▸ **YOUR TASK**: According to the passage on Florida State baseball, which position did McGee play before shifting to center?

▸ **PASSAGE FOR REVIEW**:
****************
Florida State has its own breakout reliever in righty Robert Benincasa (0.00 through five outings), who has significantly improved his slider and found a home in the ‘pen after struggling a bit last year, when he started and relieved. He bolstes a bullpen that also leans heavily on veterans Daniel Bennett (3.14 in a team-high 11 appearances) and Tye Buckley (2.25), plus emerging righthander Mack Waugh (1.08).
“I don’t think there’s any question that our pitching is better this year than it was last year,” Martin said.
That makes Florida State very dangerous, because its offense is one of the best in college baseball, as usual. Coming into the season, FSU needed to replace Cardullo and All-America leadoff man/center fielder Tyler Holt. McGee has shifted from left field to center, where he has played solid defense. And sophomore second baseman Devon Travis (.354/.442/.585) has taken a major step forward to become the pesky catalyst atop the order.
****************
▸ **DATASET CONTENT**:
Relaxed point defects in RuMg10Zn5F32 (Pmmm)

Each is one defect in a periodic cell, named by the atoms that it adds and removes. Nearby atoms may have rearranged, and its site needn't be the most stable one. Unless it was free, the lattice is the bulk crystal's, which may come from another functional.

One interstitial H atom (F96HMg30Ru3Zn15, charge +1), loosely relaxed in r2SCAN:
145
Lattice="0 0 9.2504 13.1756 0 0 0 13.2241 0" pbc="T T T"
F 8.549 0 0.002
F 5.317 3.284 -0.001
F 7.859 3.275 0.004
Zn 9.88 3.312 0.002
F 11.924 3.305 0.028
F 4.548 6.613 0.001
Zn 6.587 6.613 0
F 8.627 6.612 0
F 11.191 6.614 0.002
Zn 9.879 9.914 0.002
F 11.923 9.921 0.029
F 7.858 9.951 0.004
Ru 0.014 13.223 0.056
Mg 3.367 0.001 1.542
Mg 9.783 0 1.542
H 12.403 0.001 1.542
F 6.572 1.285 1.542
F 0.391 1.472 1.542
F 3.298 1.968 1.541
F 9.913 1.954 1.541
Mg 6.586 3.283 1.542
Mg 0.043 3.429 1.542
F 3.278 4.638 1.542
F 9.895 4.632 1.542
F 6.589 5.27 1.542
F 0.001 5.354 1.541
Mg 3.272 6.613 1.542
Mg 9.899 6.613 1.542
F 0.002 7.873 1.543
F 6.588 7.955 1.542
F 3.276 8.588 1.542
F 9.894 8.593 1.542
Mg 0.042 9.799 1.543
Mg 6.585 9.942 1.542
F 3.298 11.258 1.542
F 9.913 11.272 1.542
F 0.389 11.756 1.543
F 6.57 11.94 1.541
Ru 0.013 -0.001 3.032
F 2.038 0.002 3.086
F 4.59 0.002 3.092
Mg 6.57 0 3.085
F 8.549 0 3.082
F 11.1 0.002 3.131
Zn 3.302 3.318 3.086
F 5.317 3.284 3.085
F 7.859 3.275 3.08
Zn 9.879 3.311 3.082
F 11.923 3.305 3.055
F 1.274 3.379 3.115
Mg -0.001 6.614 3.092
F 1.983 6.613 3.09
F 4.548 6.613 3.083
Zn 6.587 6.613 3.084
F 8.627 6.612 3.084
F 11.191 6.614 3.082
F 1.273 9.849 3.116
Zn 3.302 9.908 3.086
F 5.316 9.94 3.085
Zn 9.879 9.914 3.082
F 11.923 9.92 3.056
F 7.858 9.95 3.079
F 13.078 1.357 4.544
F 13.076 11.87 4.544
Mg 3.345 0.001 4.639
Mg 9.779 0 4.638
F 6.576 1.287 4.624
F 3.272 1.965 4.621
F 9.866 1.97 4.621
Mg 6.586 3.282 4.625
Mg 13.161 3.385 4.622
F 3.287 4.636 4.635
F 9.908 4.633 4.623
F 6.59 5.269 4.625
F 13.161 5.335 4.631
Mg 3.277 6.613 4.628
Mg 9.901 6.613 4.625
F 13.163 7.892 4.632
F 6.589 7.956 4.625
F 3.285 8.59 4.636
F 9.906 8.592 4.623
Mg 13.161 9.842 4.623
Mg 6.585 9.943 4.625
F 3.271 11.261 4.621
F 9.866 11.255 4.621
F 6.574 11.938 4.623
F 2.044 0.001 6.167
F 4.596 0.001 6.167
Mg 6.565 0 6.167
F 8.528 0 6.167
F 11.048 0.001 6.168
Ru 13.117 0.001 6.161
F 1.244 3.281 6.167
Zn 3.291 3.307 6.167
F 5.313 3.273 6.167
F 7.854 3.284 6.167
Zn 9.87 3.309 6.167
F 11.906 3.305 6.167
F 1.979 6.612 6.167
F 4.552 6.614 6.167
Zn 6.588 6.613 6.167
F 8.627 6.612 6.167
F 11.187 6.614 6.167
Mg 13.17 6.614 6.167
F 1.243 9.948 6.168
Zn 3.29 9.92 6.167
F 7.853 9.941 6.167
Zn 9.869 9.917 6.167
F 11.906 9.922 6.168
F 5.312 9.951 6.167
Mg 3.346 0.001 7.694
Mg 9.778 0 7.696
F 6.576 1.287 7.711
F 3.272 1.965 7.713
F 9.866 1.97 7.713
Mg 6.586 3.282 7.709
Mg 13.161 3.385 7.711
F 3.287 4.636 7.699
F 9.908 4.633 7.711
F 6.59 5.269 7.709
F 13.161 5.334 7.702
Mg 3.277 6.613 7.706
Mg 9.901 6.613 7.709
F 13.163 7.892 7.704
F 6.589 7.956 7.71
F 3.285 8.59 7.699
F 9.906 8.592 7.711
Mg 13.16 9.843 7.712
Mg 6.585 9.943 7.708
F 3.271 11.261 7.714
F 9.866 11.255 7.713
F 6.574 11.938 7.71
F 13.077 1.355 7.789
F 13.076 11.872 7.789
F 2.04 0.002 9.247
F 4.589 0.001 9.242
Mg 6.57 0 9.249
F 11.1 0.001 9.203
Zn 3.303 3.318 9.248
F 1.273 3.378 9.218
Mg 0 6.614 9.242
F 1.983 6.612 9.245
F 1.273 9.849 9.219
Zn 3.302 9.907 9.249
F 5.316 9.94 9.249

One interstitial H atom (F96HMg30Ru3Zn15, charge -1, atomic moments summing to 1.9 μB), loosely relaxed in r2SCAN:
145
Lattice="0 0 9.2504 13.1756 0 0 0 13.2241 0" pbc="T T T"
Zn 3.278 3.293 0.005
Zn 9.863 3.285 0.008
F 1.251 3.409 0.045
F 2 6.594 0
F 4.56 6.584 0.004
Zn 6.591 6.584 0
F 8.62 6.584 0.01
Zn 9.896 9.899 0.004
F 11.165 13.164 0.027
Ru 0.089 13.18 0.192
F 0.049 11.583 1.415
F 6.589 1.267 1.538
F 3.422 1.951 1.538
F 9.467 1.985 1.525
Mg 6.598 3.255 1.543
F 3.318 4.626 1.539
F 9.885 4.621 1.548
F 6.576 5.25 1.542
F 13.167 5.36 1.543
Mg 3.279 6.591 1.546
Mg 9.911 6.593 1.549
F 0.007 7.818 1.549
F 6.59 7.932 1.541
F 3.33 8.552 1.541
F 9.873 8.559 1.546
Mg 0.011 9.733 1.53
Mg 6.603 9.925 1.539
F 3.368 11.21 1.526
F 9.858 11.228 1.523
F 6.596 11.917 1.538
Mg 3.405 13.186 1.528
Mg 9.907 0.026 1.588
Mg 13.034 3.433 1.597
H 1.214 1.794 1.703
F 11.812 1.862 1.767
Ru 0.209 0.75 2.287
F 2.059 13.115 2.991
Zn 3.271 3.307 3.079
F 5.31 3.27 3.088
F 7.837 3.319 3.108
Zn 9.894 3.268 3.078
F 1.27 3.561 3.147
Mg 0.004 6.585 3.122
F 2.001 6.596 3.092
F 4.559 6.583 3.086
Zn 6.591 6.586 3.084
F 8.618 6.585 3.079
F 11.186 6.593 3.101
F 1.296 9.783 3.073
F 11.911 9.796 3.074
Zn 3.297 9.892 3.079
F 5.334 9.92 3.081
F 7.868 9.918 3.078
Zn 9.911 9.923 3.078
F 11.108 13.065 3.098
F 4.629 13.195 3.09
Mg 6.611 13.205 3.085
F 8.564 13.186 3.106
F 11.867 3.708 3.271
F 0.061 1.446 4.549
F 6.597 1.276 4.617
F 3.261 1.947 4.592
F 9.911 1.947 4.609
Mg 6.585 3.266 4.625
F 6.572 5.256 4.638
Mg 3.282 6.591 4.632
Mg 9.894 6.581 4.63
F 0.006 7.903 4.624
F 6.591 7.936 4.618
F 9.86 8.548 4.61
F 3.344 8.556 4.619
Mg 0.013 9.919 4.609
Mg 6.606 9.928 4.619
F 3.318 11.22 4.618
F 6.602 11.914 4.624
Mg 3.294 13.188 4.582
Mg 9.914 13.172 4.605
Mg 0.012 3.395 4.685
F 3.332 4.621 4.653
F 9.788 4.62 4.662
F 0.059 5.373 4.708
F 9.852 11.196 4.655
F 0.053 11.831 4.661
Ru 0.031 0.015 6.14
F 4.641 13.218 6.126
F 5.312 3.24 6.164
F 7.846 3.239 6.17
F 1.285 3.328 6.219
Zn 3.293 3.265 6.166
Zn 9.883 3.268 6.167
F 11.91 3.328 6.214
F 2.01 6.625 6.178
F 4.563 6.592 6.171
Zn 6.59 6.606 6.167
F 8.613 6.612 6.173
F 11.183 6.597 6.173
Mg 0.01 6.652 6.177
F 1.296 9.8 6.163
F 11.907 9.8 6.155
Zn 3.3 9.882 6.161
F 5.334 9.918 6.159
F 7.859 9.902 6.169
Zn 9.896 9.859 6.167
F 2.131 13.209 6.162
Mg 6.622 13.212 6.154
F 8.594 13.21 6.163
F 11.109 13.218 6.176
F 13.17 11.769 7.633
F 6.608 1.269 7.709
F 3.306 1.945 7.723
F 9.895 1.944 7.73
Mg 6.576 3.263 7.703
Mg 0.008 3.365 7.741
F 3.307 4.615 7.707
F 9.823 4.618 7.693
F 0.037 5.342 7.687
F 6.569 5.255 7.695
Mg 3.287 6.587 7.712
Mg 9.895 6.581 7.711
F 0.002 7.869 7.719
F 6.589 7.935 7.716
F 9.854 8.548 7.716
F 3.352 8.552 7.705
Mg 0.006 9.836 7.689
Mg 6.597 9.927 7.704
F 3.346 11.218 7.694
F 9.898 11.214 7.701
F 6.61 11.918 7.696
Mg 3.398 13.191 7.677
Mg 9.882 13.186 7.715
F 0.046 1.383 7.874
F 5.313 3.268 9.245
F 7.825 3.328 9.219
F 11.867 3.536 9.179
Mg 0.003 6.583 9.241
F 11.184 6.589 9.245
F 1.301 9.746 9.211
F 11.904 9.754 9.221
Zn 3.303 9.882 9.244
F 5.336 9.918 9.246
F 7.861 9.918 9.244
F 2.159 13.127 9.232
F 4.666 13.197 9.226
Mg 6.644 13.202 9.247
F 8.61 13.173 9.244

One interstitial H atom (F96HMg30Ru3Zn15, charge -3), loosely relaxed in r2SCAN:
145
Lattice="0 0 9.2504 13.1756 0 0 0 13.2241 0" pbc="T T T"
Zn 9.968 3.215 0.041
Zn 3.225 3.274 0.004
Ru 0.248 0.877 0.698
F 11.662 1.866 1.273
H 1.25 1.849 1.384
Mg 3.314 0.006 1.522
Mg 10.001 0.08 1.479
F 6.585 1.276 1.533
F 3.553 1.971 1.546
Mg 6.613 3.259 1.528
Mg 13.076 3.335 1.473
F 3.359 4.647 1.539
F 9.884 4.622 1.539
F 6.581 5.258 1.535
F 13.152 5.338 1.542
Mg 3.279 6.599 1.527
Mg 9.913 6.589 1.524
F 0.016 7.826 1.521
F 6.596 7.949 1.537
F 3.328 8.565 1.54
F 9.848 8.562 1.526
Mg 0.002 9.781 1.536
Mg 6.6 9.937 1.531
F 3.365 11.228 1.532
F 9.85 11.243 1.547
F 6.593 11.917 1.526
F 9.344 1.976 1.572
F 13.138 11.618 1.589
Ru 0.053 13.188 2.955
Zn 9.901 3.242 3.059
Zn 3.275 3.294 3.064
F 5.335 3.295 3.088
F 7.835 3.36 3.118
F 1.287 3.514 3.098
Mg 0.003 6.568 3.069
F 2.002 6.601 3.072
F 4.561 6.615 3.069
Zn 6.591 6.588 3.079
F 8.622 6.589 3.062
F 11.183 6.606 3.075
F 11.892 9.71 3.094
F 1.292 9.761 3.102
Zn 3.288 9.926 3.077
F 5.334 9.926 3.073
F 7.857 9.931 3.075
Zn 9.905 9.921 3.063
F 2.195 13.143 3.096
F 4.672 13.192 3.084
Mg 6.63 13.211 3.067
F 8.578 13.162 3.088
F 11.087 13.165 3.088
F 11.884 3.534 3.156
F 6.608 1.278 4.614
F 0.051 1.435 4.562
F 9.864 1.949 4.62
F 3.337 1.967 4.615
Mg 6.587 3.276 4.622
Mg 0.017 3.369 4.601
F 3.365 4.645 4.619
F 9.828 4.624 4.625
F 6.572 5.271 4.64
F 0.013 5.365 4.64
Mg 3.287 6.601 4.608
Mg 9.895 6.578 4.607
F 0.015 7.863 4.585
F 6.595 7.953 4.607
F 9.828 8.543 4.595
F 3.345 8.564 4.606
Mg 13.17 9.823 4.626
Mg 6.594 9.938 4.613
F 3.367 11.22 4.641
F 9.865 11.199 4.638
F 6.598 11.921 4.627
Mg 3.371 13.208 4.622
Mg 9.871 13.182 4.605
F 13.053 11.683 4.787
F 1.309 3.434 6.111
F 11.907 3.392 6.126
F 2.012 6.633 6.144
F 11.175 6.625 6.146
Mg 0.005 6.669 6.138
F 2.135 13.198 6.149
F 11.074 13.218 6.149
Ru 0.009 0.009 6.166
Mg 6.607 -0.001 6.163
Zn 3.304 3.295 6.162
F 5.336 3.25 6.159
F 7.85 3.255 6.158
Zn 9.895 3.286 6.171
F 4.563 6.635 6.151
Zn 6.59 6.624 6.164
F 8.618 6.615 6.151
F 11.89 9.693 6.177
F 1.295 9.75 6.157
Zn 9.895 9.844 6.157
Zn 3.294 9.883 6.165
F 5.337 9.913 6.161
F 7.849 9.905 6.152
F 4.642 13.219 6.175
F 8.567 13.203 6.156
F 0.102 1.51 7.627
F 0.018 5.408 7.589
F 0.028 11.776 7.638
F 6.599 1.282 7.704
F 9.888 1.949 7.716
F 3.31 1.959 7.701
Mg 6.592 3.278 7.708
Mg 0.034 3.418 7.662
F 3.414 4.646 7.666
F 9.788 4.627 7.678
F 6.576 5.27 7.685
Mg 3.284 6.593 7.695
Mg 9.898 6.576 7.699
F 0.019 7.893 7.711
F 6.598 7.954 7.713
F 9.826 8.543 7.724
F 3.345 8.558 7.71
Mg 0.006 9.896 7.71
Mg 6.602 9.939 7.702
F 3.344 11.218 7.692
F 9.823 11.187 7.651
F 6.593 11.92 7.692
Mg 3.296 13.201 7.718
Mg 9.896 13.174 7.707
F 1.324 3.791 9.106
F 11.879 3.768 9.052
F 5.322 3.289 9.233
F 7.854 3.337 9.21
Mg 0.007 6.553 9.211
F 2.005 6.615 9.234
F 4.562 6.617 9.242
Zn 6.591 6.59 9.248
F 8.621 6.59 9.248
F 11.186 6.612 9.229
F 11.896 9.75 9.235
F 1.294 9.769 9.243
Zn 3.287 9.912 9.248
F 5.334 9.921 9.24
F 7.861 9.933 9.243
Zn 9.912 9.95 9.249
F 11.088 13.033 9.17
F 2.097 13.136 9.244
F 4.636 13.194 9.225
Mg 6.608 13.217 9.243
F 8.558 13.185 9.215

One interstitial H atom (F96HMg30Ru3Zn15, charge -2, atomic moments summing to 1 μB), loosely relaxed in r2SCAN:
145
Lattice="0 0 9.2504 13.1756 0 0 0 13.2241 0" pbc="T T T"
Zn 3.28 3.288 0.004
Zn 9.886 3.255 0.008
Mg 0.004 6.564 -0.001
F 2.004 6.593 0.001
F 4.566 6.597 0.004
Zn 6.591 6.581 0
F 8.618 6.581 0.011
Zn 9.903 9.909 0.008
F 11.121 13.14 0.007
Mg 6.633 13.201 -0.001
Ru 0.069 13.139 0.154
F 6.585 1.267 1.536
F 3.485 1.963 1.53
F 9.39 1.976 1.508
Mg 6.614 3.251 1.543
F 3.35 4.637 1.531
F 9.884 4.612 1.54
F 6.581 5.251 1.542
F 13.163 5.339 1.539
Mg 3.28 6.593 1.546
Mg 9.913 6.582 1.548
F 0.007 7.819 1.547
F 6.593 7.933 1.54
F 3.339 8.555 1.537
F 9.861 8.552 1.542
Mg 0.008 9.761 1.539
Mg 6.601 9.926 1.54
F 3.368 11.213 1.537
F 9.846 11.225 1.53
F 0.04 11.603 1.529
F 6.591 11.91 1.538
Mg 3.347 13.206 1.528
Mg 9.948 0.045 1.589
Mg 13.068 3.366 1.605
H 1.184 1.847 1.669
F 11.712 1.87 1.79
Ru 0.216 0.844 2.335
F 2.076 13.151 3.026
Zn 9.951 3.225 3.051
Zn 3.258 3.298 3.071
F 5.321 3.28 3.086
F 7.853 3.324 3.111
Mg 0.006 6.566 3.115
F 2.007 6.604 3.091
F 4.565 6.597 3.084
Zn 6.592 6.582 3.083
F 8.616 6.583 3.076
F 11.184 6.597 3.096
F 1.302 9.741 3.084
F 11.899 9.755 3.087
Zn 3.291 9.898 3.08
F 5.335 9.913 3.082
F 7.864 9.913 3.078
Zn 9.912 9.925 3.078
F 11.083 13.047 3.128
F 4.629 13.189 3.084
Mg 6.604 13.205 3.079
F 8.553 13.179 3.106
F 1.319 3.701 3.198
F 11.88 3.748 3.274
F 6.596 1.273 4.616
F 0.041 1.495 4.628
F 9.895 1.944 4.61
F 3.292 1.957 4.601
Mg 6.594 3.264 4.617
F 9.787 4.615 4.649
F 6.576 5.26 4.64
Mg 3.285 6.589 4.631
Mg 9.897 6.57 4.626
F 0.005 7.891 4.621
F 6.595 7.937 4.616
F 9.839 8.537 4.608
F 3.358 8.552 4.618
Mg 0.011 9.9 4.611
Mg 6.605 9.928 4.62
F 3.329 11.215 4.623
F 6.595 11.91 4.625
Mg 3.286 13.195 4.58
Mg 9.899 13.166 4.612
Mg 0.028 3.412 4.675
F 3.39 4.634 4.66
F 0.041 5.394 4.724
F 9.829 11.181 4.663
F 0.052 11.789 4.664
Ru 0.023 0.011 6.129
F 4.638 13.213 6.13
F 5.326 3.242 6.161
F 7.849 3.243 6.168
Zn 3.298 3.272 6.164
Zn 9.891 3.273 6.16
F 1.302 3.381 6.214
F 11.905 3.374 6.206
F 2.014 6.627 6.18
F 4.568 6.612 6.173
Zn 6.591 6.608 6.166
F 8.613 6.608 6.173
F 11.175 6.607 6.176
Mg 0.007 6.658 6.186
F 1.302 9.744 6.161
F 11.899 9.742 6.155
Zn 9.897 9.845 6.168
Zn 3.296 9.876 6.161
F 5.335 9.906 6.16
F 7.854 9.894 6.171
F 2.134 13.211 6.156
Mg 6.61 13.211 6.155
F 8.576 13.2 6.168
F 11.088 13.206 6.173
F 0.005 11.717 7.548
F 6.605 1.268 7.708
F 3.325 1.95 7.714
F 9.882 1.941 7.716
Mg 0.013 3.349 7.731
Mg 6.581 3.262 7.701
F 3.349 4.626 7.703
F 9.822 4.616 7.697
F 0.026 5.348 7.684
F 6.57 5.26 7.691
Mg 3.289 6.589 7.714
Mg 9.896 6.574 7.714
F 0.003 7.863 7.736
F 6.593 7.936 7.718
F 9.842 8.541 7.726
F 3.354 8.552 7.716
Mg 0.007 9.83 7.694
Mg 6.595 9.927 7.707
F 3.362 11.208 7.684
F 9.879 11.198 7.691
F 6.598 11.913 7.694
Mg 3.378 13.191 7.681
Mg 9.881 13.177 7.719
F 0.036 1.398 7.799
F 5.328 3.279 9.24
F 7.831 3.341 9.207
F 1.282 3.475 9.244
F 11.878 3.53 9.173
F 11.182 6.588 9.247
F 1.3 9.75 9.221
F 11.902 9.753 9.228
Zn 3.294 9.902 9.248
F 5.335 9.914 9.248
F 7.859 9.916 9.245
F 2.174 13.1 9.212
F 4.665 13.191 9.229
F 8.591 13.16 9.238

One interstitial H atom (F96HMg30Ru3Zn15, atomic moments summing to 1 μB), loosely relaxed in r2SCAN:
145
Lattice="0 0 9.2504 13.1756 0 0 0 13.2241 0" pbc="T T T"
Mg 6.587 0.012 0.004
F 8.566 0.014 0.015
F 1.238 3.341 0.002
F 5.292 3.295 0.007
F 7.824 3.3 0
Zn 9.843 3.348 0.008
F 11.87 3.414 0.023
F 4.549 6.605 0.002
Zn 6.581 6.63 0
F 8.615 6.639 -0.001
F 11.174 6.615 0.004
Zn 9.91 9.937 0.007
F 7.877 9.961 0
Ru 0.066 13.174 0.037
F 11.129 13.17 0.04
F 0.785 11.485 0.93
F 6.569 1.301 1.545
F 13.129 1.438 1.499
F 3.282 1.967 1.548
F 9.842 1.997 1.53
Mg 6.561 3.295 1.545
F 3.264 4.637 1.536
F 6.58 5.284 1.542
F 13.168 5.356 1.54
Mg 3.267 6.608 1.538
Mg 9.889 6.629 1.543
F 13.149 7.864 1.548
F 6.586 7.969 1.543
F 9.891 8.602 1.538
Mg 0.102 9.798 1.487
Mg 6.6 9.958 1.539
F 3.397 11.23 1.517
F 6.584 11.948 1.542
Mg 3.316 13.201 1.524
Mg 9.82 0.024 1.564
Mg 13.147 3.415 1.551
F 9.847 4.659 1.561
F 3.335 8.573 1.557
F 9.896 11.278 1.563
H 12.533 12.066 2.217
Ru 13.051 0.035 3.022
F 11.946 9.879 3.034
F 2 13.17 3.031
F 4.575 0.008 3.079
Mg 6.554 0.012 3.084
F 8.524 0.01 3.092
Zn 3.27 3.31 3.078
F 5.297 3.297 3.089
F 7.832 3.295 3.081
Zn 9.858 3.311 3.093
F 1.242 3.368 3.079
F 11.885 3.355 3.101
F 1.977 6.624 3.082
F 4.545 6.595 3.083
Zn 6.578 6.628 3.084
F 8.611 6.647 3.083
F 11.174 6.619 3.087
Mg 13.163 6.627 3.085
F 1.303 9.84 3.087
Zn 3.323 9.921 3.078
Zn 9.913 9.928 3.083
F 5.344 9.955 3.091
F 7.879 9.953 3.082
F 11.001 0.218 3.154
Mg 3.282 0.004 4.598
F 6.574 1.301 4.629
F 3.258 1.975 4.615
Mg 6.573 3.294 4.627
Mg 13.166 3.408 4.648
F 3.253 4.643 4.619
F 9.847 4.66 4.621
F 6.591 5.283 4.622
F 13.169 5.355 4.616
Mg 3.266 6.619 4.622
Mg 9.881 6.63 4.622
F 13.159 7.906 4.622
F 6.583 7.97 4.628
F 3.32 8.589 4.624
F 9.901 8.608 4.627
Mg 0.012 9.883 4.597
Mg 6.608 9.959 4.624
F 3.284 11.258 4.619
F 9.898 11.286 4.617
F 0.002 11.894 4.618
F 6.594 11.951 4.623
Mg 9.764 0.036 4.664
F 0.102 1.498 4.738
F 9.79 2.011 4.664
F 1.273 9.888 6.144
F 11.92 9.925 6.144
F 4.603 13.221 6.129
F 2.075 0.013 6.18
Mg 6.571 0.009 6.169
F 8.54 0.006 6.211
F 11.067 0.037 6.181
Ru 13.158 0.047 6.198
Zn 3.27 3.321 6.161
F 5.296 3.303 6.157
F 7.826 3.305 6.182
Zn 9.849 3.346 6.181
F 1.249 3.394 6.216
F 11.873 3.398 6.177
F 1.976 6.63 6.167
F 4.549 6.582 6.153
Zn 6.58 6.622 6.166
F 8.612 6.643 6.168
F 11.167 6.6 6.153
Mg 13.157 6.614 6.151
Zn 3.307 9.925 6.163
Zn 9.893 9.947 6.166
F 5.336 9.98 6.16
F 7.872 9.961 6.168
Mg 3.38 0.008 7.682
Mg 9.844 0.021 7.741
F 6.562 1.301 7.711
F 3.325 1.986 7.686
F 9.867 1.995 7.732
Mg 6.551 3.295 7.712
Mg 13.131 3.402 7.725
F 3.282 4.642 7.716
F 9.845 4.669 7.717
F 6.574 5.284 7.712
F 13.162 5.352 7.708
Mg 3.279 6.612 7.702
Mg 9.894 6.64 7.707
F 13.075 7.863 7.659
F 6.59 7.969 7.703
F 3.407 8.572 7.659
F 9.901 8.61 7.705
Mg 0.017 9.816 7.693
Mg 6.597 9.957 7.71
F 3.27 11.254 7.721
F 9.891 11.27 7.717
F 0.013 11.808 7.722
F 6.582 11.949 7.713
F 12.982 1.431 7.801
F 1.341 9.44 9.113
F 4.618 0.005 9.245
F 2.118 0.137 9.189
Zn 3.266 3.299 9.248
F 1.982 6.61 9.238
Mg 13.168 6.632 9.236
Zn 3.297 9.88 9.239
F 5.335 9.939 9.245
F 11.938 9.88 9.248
****************
▸ **FINAL ANSWER**: Left field